No, having taken a closer look at the numbers something does seem to be awry here. You can think of 'speedup' as being the effective number of processes that you're using, so in the exploratory run this is ~28, and in the full run this is ~247, so you're still in the realm where you'd expect a 9x speedup from parallelisation and a 5x slowdown from the increased nlive, i.e. I would expect the raw numbers of walltime to actually be reversed here, so the full run seems to be going a factor of four slower than I would expect
1) Is there a typo in your table? 2) Does PolyChord report 'efficient' parallelisation on all cores at the end of its run in both of these, and if not, what does it report? 3) How many iterations (i.e. print reports) do you get in between run re-starts in the stdout?
Your equation should have (speedup_old / speedup_new) at the start, which will show the 4x slowdown.
time_new = (speedup_new / speedup_old) * (nlive_old / nlive_new) * time_old = log(1 + nprocs_new / nlive_new) / log(1 + nprocs_old / nlive_old) * time_old
Nope, that can't be right, either... If we'd keep nprocs
fixed time would decrease with increasing nlive
...
Well, this is embarrassing... Sorry for this mess, I guess this goes to show that I am not sure of how to apply the speedup
to actual timings...
(for future readers -- the last two posts 'crossed', so should be in the reverse order chronologically)

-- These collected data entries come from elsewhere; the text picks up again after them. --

Within r2SCAN meta-GGA, orthorhombic Pd4Ag2AlGa (#47) (superlattice, 2/2 stacking) is found to have a volume per atom of 15.1 A^3/atom. cubic MgVIrZn (#216) was studied in HSE06 hybrid DFT, where its hole effective mass (harmonic mean over directions) equals 0.643 m₀. cubic MoMnFeGa (#216) was studied in DFT (PBEsol), where its formation enthalpy equals -0.14 eV per atom. Within r²SCAN+rVV10, rhombohedral Ta2Rh2Cu2Ni3Pt3 (#160) (superlattice, 2/2 stacking) is found to have a near-Fermi-level density of states (DOS, window half-width ≈ 0.4 eV) of 0.892 states/eV per atom. orthorhombic YZn2AlGa (#28) (superlattice, 2/2 stacking) was studied in r2SCAN meta-GGA, where its near-Fermi-level density of states (DOS, window half-width ≈ 0.4 eV) equals 0.233 states/eV per atom. Within HSE06 hybrid DFT, tetragonal TaTiSi (#125) (superlattice, 2/2 stacking) is found to have a near-Fermi-level density of states (DOS, window half-width ≈ 0.4 eV) of 0.421 states/eV per atom. trigonal Ga4TeSeS2 (#156) (superlattice, 1/1 stacking) was studied in MN12-SX, where its calculated E_g equals 1.25 eV. Within r2SCAN meta-GGA, orthorhombic ScCo2AlGa (#65) (superlattice, 1/1 stacking) is found to have a formation enthalpy of -0.26 eV per atom. Mo2Pd3Au3 (Pmmm) (1 + 1 superlattice) was studied in DFT (PBEsol), where its near-Fermi-level density of states (DOS, window half-width ≈ 0.4 eV) equals 1.083 states/eV per atom. tetragonal Cr4AsP (#129) (superlattice, 2/2 stacking) was studied in r2SCAN meta-GGA (remark: not the ground state; doubtful), where its compression modulus equals 86 GPa. Li2MnBr2Cl2 (Pmm2) (2 + 2 superlattice) was studied in WC, where its volume per atom equals 21.1 A^3/atom. Measurements on Ni2In3 (P-3m1) find a volume of 17.65 Å³/atom (diffraction). trigonal Ni2In3 (#164) was studied in HSE06 hybrid DFT, where its volume per atom equals 17.6 A^3/atom. Within r2SCAN meta-GGA, BaMg2AuCd (I4mm) is found to have a calculated E_g of 0.00 eV. Au4In4BiSb (P-3m1) (1 + 1 superlattice) was studied in DFT (PBEsol), where its near-Fermi-level density of states (DOS, window half-width ≈ 0.4 eV) equals 0.406 states/eV per atom. tetragonal AgIn3Sb2Se2 (#115) was studied in DFT (PBEsol), where its formation enthalpy equals -0.19 eV per atom. tetragonal BaSrHgSn (#123) (superlattice, 2/2 stacking) was studied in DFT (PBEsol), where its volume per atom equals 33.5 A^3/atom. hexagonal YLuNi4Sb2 (#187) (superlattice, 1/1 stacking) was studied in PET-OMat-S (machine-learned potential), where its VRH shear modulus G equals 49.61 GPa, its aggregate Young's modulus Y (VRH) equals 130.0 GPa, its frequency of the highest optical mode at Γ in the computed cell equals 205.9 cm-1, its ν_H equals 0.310, its polycrystalline longitudinal sound velocity equals 4.499 km/s and its v_t (polycrystal) equals 2.361 km/s. orthorhombic VPdPt (#59) (superlattice, 2/2 stacking) was studied in r2SCAN meta-GGA, where its Debye temperature from elastic wave velocities equals 371.0 K. Within rVV10, a two-dimensional crystal of GaAlSeS (bilayer, one layer rotated by 180°, Se directly above S) is found to have a binding energy per unit area between the two layers of 0.204 J/m2. L12 TiPt3 (Pm-3m) was studied in PET-OMat-S (machine-learned potential), where its formation enthalpy equals -0.86 eV per atom. Within PET-OMat-S (machine-learned potential), monoclinic Hf2TaWSi2 (#11) (superlattice, 4/4 stacking) is found to have a compression modulus of 181 GPa. Experimentally, V3Pd (Pm-3n) has a band gap of 0 eV (A15, a metal, no gap). A15 V3Pd was studied in HSE12, where its calculated E_g equals 0.00 eV. orthorhombic Zr3GaN (#63) was studied in r2SCAN meta-GGA, where its a-axis lattice constant equals 3.398 angstrom, its cell length b equals 11.41 angstrom, its c-axis length equals 8.850 angstrom, its density equals 6.915 g/cm³, its average nearest-neighbor distance equals 2.384 angstrom and its mean interatomic distance between nitrogen and its 6 nearest neighbouring atoms equals 2.278 angstrom. Within r2SCAN meta-GGA, tetragonal Y2TaNbO8 (#82) (superlattice, 1/1 stacking) is found to have a formation enthalpy of -3.55 eV per atom. trigonal AgHgAlGaO4 (#156) (superlattice, 1/1 stacking) was studied in r2SCAN meta-GGA, where its formation enthalpy equals -1.75 eV per atom. tetragonal LiPdCu6 (#129) (superlattice, 2/2 stacking) was studied in DFT (PBEsol), where its volume per atom equals 11.8 A^3/atom. Within r2SCAN meta-GGA, tetragonal Ta6AgAu (#123) (superlattice, 2/2 stacking) is found to have a near-Fermi-level density of states (DOS, window half-width ≈ 0.4 eV) of 0.858 states/eV per atom. tetragonal TiNbAl2 (#123) (superlattice, 2/2 stacking) was studied in r2SCAN meta-GGA, where its density equals 4.938 g/cm³, its average nearest-neighbor distance equals 2.812 angstrom, its a-axis lattice constant equals 2.812 angstrom, its c-axis length equals 16.56 angstrom, its mean interatomic distance between titanium and its 12 nearest neighbouring atoms equals 2.834 angstrom and its mean interatomic distance between niobium and its 12 nearest neighbouring atoms equals 2.868 angstrom. Within r2SCAN meta-GGA, tetragonal Co2PtGa3 (#123) is found to have a near-Fermi-level density of states (DOS, window half-width ≈ 0.4 eV) of 0.361 states/eV per atom. Within DFT-LDA, a two-dimensional crystal of GaTeSiAs (remark: doubtful) is found to have a conduction band minimum below the vacuum level of 4.36 eV. In the lab, CeO2 (Fm-3m) shows a volume of 13.20 Å³/atom (diffraction). Within r²SCAN+D3(BJ)-ATM, ceria (CeO2) is found to have a volume per atom of 13.3 A^3/atom. orthorhombic Ti6SnGeN2 (#38) (superlattice, 1/1 stacking) was studied in HISS+SOC, where its calculated E_g equals 0.00 eV.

Mg3Au4Mn (No. 139), under biaxial strain of +2.25% in the (001) plane, other dimensions fixed
functional: r2SCAN meta-GGA
magnetization M: 0.55 μB/atom

InNiCoSb (No. 51), (100) biaxial strain, ε = +1.5%
functional: r2SCAN meta-GGA
magnetization M: 0.27 μB/atom

Cu2MnGa (Fm-3m)
functional: r²SCAN+SOC
magnetization M: 0.98 μB/atom

NiIn2AlO6 (R3)
functional: AM05
magnetization M: 0.10 μB/atom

I would expect the raw numbers of walltime to actually be reversed here, so the full run seems to be going a factor of four slower than I would expect
Ok, then my intuition at least was correct and my example makes me go awry.
1. Is there a typo in your table?
No.
2. Does PolyChord report 'efficient' parallelisation on all cores at the end of its run in both of these, and if not, what does it report?
32 processes run: All scattered over orders of E-04
, E-05
, E-06
with the longest being 0.32025724E-04
.
320 processes run: All below 1.0E-07
except the following 5:
Slave310: efficient MPI parallisation; wait_time/slice_time= 0.21638202E-02
Slave 46: efficient MPI parallisation; wait_time/slice_time= 0.38126300E-03
Slave199: efficient MPI parallisation; wait_time/slice_time= 0.67842783E-03
Slave214: efficient MPI parallisation; wait_time/slice_time= 0.15854352E-02
Slave 75: efficient MPI parallisation; wait_time/slice_time= 0.15781217E-02
3. How many iterations (i.e. print reports) do you get in between run re-starts in the stdout?
Multiple early on (8 in the first one), fewer as it progresses, down to 3 in the second last (running 12 hours) and 1 in the very last (running for 6 hours, of which a lot goes into postprocessing).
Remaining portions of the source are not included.